Taking the very modest revenue increases forecast two weeks ago, the plan expected to reach the Senate floor Thursday would add $96 million in spending to the $33.6 billion set aside for the current two-year budget. Most of the new money would be dedicated to youth-related expenditures, notably K-12 education, $38 million; child care, $25 million; and child mental health, $7 million.
Scholarships for students pursuing degrees in science, technology or math would get a $25 million infusion; financial aid for service members and the children of undocumented immigrants – the Real Hope Act – another $5 million.
Teachers, for the fifth year in a row, will not get a pay hike.
An alternative budget from minority Democrats would reward that dependable constituency with a 1 percent pay bump, and cover the $74 million cost by eliminating four tax breaks worth about $100 million.
Gov. Jay Inslee and House Democrats are equally anxious to reward educators.
But Senate Democrats did their duty by teachers last week by helping sink a change in their evaluations that puts $44 million at risk unless the U.S. Department of Education grants the state another year of grace. Revisiting that error – and Republicans share the blame – would protect the Washington urban school districts that will suffer most if the evaluation problem is not resolved.
The House Democrats can push for higher spending, but the Republicans don’t have to push back. With so little money in play compared with the total biennial budget, the only motivation they have to act at all is the McCleary decision, and the state Supreme Court’s insistence the Legislature comply with that 2012 ruling.
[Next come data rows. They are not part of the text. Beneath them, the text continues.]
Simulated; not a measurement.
{"formula": "MnInCrSe3", "space_group": "Cmcm", "property": "plasma frequency and Fermi velocity", "method": {"name": "r²SCAN", "program": "The DFT code and BoltzTraP2 26.3.1", "known_error": "In our tests on 28 metals, its plasma frequencies missed the measured ones by 13% in the median and were mostly too high, most of all in the magnets Fe and FeSn, at 1.7 and 2.6 times the measured."}, "notes": ["BoltzTraP2 interpolated the bands from 396 irreducible k-points. The sums over the Fermi surface are at 300 K, without spin–orbit coupling. The plasma frequency is Drude's, unscreened. All electrons are taken to have one mean free path λ, which isn't calculated. Correlations that make electrons heavier are left out.", "These are the figures of the magnetic order that is given, and can change much with that order.", "The remaining notes are on the crystal's structure and ground state.", "Without a U, r²SCAN can turn an insulating sulfide or selenide with moments into a metal, as r²SCAN did GaV₄S₈ in our tests, though most such metals had no gap in HSE06 either.", "r²SCAN can give a metal moments that are too large, or that the real one lacks, and can choose the wrong order."], "caution": "The crystal's structure or ground state is in some doubt; see the notes after the results.", "values": {"plasma_frequency_eV": 2.5, "rms_fermi_velocity_1e5_m_per_s": 5.45, "resistivity_times_mean_free_path_1e-16_ohm_m2": 45.5, "lowest_plasma_frequency_eV": 1.67, "highest_plasma_frequency_eV": 3.59, "resistivity_times_mean_free_path_along_best_axis_1e-16_ohm_m2": 22.6, "resistivity_times_mean_free_path_along_worst_axis_1e-16_ohm_m2": 98.0, "spin_polarisation_of_current_percent": -4}, "structure": {"cell": {"a": 3.807, "b": 13.265, "c": 10.376}, "sites": [["Mn", "4c", 0, 0.4179, 0.25], ["In", "4c", 0, 0.7264, 0.25], ["Cr", "4a", 0, 0, 0], ["Se", "4c", 0, 0.0472, 0.25], ["Se", "8f", 0, 0.37, 0.0221]], "relaxed_in": "r²SCAN", "starting_structure": "a calculated one from the Open Quantum Materials Database"}, "ground_state": {"method": "r²SCAN", "program": "dft", "energy_above_hull_meV_per_atom": 105, "magnetic_order": "ferrimagnetic"}, "notes_on_the_results": {"notes": ["The plasma frequency is 3.59 eV along c, 1.74 along a and 1.67 along b, with a root mean square of 2.50.", "The resistivity times λ is 22.6 × 10⁻¹⁶ Ω m² along c, 87.3 along a and 98.0 along b, with a harmonic mean of 45.5.", "The mean plasma frequency is 1.73 eV for the majority spin and 1.80 eV for the minority spin, which add in squares. In these sums the two spins have 0.11 and 0.07 states per eV and atom, with root-mean-square velocities of 4.86 and 6.25 × 10⁵ m/s. With one relaxation time, the current's spin polarisation is 4%, in favour of the minority spin.", "The remaining notes are on the crystal's structure and ground state.", "The crystal's relaxation moved far from the starting structure."]}, "run_times": {"this_property": ["r²SCAN single point with band energies, 5 runs (12 atoms, 432 k-points, spin-polarised): from 32 s (bands at 66 k-points) to 58 s (bands at 396 k-points) on 16 vCPUs (AMD EPYC), summing to 3.8 min.", "BoltzTraP2, band interpolation and Boltzmann transport, 3 runs (12 atoms): from 4 s (8 bands, 66 irreducible k-points) to 4 s (8 bands, 396 irreducible k-points) on 4 vCPUs (AMD EPYC), summing to 12 s.", "Together these used 61 vCPU-minutes."]}}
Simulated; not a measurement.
{"formula": "NaAlGe", "space_group": "P4/nmm", "property": "relaxed structure and ground state", "method": {"name": "vdW-DF2", "program": "VASP 6.6.1", "in_general": "The crystal is relaxed with density functional theory in VASP, a plane-wave PAW code, using vdW-DF2, a nonlocal van der Waals functional, with spin. DFT starts from a learned potential's guess (PET-MAD or PET-OMat) where that lies near the starting structure, and from the starting structure too where the guess goes far. A few collinear magnetic orders are tried wherever a moment survives, and the relaxation keeps the starting symmetry unless such an order lowers it. All this is at 0 K, for perfectly ordered crystals, without zero-point energy, spin–orbit coupling or a Hubbard U. VASP gives the energies, forces and stresses, and our own optimiser moves the atoms and the cell, with the stress corrected for the finite cutoff."}, "structure": {"origin_choice": 2, "cell": {"a": 4.27, "c": 7.498}, "sites": [["Na", "2c", 0.25, 0.25, 0.3643], ["Al", "2a", 0.75, 0.25, 0], ["Ge", "2c", 0.25, 0.25, 0.7821]], "relaxed_in": "vdW-DF2", "starting_structure": "a measured one from the Crystallography Open Database", "before_relaxation": {"space_group": "P4/nmm", "origin_choice": 2, "cell": {"a": 4.164, "c": 7.427}, "sites": [["Na", "2c", 0.25, 0.25, 0.382], ["Al", "2a", 0.75, 0.25, 0], ["Ge", "2c", 0.25, 0.25, 0.783]]}}, "values": {"volume_Å3_per_atom": 22.79, "density_g_per_cm3": 2.98, "formation_energy_eV_per_atom": -0.257, "band_gap_eV": 0.0, "magnetic_order": "none"}, "measured": ["Measured at an unlisted temperature: a = 4.164 Å and c = 7.427 Å (Zeitschrift für Naturforschung B 34, 352, 1979; COD 7221266). The relaxed volume is 6.2% larger. In the measured cell, the relaxed fractional coordinates put every atom within 0.14 Å of its measured place. One Na atom's 4 nearest Na in the measured crystal lie at a mean of 3.43 Å, and in the relaxed one the same atoms lie at a mean of 3.64 Å. Either the calculation or the measurement may be at fault, since published coordinates are often much less sure than the cell."], "notes_on_the_results": {"notes": ["Relaxed NaAlGe: space group P4/nmm, 6 atoms in the primitive cell, 22.79 Å³ per atom, 2.98 g/cm³", "Neighbours: Na has 5 Ge (1 at 3.13 and 4 at 3.21 Å), 4 Al at 3.47 Å and 4 Na at 3.64 Å. Al has 4 Ge at 2.69 Å, 4 Al at 3.02 Å and 4 Na at 3.47 Å. Ge has 4 Al at 2.69 Å and 5 Na (1 at 3.13 and 4 at 3.21 Å).", "DFT ends in this structure both from the starting structure and from a learned potential's guess.", "Formation energy: −0.257 eV per atom, from bcc Na (space group Im-3m), fcc Al (space group Fm-3m) and Ge (space group Fd-3m).", "Magnetism: no moments survive from a start with parallel spins.", "Band gap (vdW-DF2): none, as the valence and conduction bands overlap, by at least 0.38 eV. The density of states at the Fermi level, averaged over about 0.1 eV, is 0.21 per eV per atom."]}, "run_times": {"this_calculation": ["VASP, vdW-DF2 single point, 3 runs (6 atoms): from 21 s (36 k-points, spin-polarised, light settings) to 52 s (384 k-points) on 16 vCPUs, summing to 95 s.", "The learned potential PET-OMat, finite-difference Hessian to precondition DFT's relaxation, 3 runs (6 atoms): 8 to 10 s each on 4 vCPUs (Intel Xeon), summing to 28 s.", "VASP, vdW-DF2 relaxation, 3 runs (6 atoms): from 65 s (75 k-points, 4 steps) to 2.1 min (150 k-points, 4 steps) on 16 vCPUs, summing to 4.8 min.", "VASP, vdW-DF2 single point with band energies (6 atoms, 384 k-points, bands at 389 k-points): 2.6 min on 16 vCPUs (Intel Xeon).", "Together these used 2.4 vCPU-hours."]}}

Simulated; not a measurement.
{"formula": "LaCuAl11", "space_group": "C2/m", "property": "electric field gradients and quadrupole couplings", "method": {"name": "r²SCAN", "program": "dft", "known_error": "In our tests on 74 crystals, 83 quadrupole couplings of various elements lay typically 10% from the measured ones, and within 25% four times in five, though small ones can be far off."}, "caution": "Some of these results are doubtful; see the notes after them.", "structure": {"cell": {"a": 5.244, "b": 12.776, "c": 7.101, "beta": 109.72}, "sites": [["La", "2a", 0, 0, 0], ["Cu", "2d", 0, 0.5, 0.5], ["Al", "2c", 0, 0, 0.5], ["Al", "4e", 0.25, 0.25, 0], ["Al", "8j", 0.1077, 0.3904, 0.2319], ["Al", "8j", 0.1738, 0.1772, 0.3569]], "relaxed_in": "r²SCAN", "starting_structure": "a calculated one from the Alexandria database"}, "values": {"sites": null}, "ground_state": {"method": "r²SCAN", "program": "dft", "energy_above_hull_meV_per_atom": 42, "magnetic_order": "none"}, "notes_on_the_results": {"notes": ["The gradients are for atoms at rest. Vzz is the tensor's principal value of largest size, in 10²¹ V/m², and η its asymmetry. C_Q is the size of eQVzz/h, for ⁶³Cu, which has spin 3/2 and Q = −220 mb (Stone, IAEA, INDC(NDS)-0833, 2021). A site's number counts its element's sites in the structure's order. None is given as a value, since a gradient at Cu didn't settle.", "The gradient at Cu didn't settle, since its Vzz of about +0.18 changes by 0.13 on a coarser mesh of k-points.", "Vzz at other sites: La +1.48 (with η = 0.94, so of unsure sign), Al1 +0.38, Al2 +0.86, Al3 +1.21, Al4 +1.42.", "At another element's site that isn't called unsure, a coarser mesh of k-points may change the gradient by up to a quarter, or by 0.04 × 10²¹ V/m² where it is small."]}, "run_times": {"this_property": ["r²SCAN single point with electric field gradients, 2 runs (13 atoms): 11 s (450 k-points) and 18 s (900 k-points) on 16 vCPUs (AMD EPYC)."]}}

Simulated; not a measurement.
{"formula": "Y3CuGa3Ge2", "space_group": "P-62m", "property": "plasma frequency and Fermi velocity", "method": {"name": "r²SCAN", "program": "The DFT code and BoltzTraP2 26.3.1", "known_error": "In our tests on 28 metals, its plasma frequencies missed the measured ones by 13% in the median and were mostly too high, most of all in the magnets Fe and FeSn, at 1.7 and 2.6 times the measured."}, "notes": ["BoltzTraP2 interpolated the bands from 126 irreducible k-points. The sums over the Fermi surface are at 300 K, without spin–orbit coupling. The plasma frequency is Drude's, unscreened. All electrons are taken to have one mean free path λ, which isn't calculated. Correlations that make electrons heavier are left out."], "structure": {"cell": {"a": 7.021, "c": 4.131}, "sites": [["Y", "3f", 0.3988, 0, 0], ["Cu", "1a", 0, 0, 0], ["Ga", "3g", 0.7674, 0, 0.5], ["Ge", "2d", "1/3", "2/3", 0.5]], "relaxed_in": "r²SCAN", "starting_structure": "a calculated one from the Alexandria database"}, "values": {"plasma_frequency_eV": 3.63, "rms_fermi_velocity_1e5_m_per_s": 5.35, "resistivity_times_mean_free_path_1e-16_ohm_m2": 20.8, "lowest_plasma_frequency_eV": 3.56, "highest_plasma_frequency_eV": 3.66, "resistivity_times_mean_free_path_along_best_axis_1e-16_ohm_m2": 20.0, "resistivity_times_mean_free_path_along_worst_axis_1e-16_ohm_m2": 22.4}, "ground_state": {"method": "r²SCAN", "program": "dft", "energy_above_hull_meV_per_atom": 59, "magnetic_order": "none"}, "notes_on_the_results": {"notes": ["The plasma frequency is 3.66 eV in the ab plane and 3.56 along c, with a root mean square of 3.63. On their own k-mesh, these sums have 0.35 states per eV and atom at the Fermi level.", "The resistivity times λ is 20.0 × 10⁻¹⁶ Ω m² in the ab plane and 22.4 along c, with a harmonic mean of 20.8."]}, "run_times": {"this_property": ["r²SCAN single point with band energies (9 atoms, 360 k-points, bands at 48 k-points): 30 s on 4 vCPUs (AMD EPYC).", "r²SCAN single point with band energies, 2 runs (9 atoms, 360 k-points): 12 s (bands at 126 k-points) and 18 s (bands at 320 k-points) on 16 vCPUs (AMD EPYC).", "BoltzTraP2, band interpolation and Boltzmann transport, 2 runs (9 atoms, 4 bands): 7 s (48 irreducible k-points) and 7 s (126 irreducible k-points) on 4 vCPUs (AMD EPYC).", "Together these used 11 vCPU-minutes."]}}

Fully funding K-12 education, as the state constitution requires, may ultimately add $5 billion a year to spending. The justices want to see a plan by April 30 that will show them how the lawmakers and governor intend to get there. None of the budgets on the table so far – the House Democrats will release theirs later this week – is likely to satisfy the court that there is much enthusiasm for making the necessary spending and tax decisions.
The same unwillingness between Democrats and Republicans to address reform and taxation has also paralyzed progress on a much-needed transportation package.
The coalition’s supplemental budget proposal may or may not convince the Supreme Court that lawmakers are serious about meeting their constitutional obligation to fully fund schools. But, as far as it goes, it makes the right choices: The state’s children are the primary beneficiaries, and the one major tax incentive the plan preserves – for research and development – is needed.
The problem with unambition is this: Washington’s challenges go unresolved for another year.